Only the lines from the one with "of 0.00 eV/atom." to the end of the data below should be given again, exactly as written.

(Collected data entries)

:::::

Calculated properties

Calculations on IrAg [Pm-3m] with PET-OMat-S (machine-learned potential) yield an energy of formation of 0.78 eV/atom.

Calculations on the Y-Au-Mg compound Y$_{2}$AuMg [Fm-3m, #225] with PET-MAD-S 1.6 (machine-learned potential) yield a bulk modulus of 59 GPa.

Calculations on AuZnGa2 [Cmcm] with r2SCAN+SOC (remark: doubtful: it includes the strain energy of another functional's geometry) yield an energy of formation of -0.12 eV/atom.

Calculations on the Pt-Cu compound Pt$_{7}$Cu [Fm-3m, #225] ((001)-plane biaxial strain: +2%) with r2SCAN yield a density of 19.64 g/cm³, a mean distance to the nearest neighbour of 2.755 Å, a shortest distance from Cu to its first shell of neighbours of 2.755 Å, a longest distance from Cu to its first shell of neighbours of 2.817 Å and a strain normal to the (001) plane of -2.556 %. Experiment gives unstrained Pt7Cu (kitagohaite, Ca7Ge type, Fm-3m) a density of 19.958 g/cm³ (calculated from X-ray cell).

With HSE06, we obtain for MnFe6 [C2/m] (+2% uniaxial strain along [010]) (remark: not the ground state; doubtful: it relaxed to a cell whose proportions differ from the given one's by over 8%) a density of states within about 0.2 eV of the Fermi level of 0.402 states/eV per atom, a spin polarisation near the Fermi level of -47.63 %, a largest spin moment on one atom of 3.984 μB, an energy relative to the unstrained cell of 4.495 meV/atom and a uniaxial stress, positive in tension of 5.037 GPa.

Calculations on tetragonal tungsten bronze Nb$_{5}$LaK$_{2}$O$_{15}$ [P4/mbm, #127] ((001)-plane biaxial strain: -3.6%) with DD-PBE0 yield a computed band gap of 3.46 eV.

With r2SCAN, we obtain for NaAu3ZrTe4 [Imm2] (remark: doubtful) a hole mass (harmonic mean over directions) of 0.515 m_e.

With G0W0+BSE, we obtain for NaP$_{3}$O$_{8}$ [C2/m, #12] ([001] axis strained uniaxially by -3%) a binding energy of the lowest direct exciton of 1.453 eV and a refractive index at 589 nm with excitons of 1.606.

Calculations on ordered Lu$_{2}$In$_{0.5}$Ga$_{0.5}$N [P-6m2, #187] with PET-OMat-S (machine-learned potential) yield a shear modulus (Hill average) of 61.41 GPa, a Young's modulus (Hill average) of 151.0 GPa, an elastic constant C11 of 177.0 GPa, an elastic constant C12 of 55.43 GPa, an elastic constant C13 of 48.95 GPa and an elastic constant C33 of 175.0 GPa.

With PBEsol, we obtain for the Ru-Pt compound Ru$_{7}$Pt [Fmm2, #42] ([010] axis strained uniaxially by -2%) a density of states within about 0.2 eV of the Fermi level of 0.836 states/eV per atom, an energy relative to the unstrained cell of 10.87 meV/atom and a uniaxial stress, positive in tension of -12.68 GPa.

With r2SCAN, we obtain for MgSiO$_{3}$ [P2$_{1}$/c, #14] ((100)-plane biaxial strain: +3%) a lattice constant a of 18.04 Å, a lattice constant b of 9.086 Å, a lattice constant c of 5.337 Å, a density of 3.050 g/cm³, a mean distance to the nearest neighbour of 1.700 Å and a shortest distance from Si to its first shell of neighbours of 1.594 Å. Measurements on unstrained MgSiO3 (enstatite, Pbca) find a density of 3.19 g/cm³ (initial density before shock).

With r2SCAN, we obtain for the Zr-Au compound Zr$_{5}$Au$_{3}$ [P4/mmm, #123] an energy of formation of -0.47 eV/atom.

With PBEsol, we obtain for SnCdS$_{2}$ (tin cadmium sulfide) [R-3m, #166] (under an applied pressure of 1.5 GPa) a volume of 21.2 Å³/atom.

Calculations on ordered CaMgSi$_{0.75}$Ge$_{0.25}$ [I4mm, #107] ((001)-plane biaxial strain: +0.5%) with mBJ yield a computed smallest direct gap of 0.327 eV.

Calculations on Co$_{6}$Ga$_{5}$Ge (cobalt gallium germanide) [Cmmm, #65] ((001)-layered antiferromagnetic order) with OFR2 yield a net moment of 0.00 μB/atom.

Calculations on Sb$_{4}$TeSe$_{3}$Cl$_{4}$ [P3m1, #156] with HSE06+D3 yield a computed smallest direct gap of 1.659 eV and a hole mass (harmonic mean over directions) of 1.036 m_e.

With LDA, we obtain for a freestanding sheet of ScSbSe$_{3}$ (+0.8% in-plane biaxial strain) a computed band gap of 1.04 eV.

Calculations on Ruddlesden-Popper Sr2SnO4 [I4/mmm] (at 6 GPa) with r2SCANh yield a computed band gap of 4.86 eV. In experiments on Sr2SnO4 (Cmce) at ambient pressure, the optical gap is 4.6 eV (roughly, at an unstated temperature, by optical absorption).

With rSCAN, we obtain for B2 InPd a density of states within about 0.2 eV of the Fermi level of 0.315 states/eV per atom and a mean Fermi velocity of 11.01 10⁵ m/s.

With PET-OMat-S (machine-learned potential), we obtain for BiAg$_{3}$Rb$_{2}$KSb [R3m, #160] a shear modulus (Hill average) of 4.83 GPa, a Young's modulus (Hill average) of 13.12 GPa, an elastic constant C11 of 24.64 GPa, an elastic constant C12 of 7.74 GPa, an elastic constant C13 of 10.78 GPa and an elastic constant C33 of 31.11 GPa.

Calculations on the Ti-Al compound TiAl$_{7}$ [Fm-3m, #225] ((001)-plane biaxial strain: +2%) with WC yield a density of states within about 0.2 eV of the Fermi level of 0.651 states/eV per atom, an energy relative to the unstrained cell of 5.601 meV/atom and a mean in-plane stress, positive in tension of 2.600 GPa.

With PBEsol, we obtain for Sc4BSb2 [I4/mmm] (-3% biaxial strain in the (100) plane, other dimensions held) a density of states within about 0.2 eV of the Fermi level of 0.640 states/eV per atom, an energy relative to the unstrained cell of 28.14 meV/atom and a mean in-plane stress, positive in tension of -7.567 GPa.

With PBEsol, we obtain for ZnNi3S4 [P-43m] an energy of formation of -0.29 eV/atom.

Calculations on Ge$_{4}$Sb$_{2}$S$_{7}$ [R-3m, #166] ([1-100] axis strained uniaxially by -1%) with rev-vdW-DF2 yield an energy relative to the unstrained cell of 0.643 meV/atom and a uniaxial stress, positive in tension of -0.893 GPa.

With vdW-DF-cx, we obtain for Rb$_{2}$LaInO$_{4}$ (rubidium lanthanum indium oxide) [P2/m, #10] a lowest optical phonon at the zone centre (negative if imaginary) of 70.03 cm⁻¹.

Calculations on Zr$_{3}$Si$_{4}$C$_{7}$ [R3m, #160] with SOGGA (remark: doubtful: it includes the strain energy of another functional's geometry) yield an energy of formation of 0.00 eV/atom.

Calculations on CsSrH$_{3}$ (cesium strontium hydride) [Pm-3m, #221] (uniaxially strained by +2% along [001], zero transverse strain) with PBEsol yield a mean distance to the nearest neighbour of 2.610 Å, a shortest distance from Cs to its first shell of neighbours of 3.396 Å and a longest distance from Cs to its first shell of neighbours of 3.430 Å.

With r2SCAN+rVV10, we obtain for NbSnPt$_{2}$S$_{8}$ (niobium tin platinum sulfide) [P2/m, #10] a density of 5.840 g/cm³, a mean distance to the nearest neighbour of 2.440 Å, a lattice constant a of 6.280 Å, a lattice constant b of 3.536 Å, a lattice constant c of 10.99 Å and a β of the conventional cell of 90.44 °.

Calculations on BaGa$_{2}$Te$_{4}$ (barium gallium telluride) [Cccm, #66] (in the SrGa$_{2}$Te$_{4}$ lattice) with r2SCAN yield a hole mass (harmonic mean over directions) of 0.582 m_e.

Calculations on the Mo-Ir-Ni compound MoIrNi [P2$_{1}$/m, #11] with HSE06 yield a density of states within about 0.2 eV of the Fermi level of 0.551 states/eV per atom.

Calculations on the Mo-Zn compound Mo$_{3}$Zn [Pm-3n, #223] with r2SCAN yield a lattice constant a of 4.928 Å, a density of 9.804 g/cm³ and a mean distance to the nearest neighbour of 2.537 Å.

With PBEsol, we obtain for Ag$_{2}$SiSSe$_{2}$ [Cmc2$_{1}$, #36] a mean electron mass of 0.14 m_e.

:::::

**Response to the task:**
Calculations on Zr$_{3}$Si$_{4}$C$_{7}$ [R3m, #160] with SOGGA (remark: doubtful: it includes the strain energy of another functional's geometry) yield an energy of formation of 0.00 eV/atom.

Calculations on CsSrH$_{3}$ (cesium strontium hydride) [Pm-3m, #221] (uniaxially strained by +2% along [001], zero transverse strain) with PBEsol yield a mean distance to the nearest neighbour of 2.610 Å, a shortest distance from Cs to its first shell of neighbours of 3.396 Å and a longest distance from Cs to its first shell of neighbours of 3.430 Å.

With r2SCAN+rVV10, we obtain for NbSnPt$_{2}$S$_{8}$ (niobium tin platinum sulfide) [P2/m, #10] a density of 5.840 g/cm³, a mean distance to the nearest neighbour of 2.440 Å, a lattice constant a of 6.280 Å, a lattice constant b of 3.536 Å, a lattice constant c of 10.99 Å and a β of the conventional cell of 90.44 °.

Calculations on BaGa$_{2}$Te$_{4}$ (barium gallium telluride) [Cccm, #66] (in the SrGa$_{2}$Te$_{4}$ lattice) with r2SCAN yield a hole mass (harmonic mean over directions) of 0.582 m_e.

Calculations on the Mo-Ir-Ni compound MoIrNi [P2$_{1}$/m, #11] with HSE06 yield a density of states within about 0.2 eV of the Fermi level of 0.551 states/eV per atom.

Calculations on the Mo-Zn compound Mo$_{3}$Zn [Pm-3n, #223] with r2SCAN yield a lattice constant a of 4.928 Å, a density of 9.804 g/cm³ and a mean distance to the nearest neighbour of 2.537 Å.

With PBEsol, we obtain for Ag$_{2}$SiSSe$_{2}$ [Cmc2$_{1}$, #36] a mean electron mass of 0.14 m_e.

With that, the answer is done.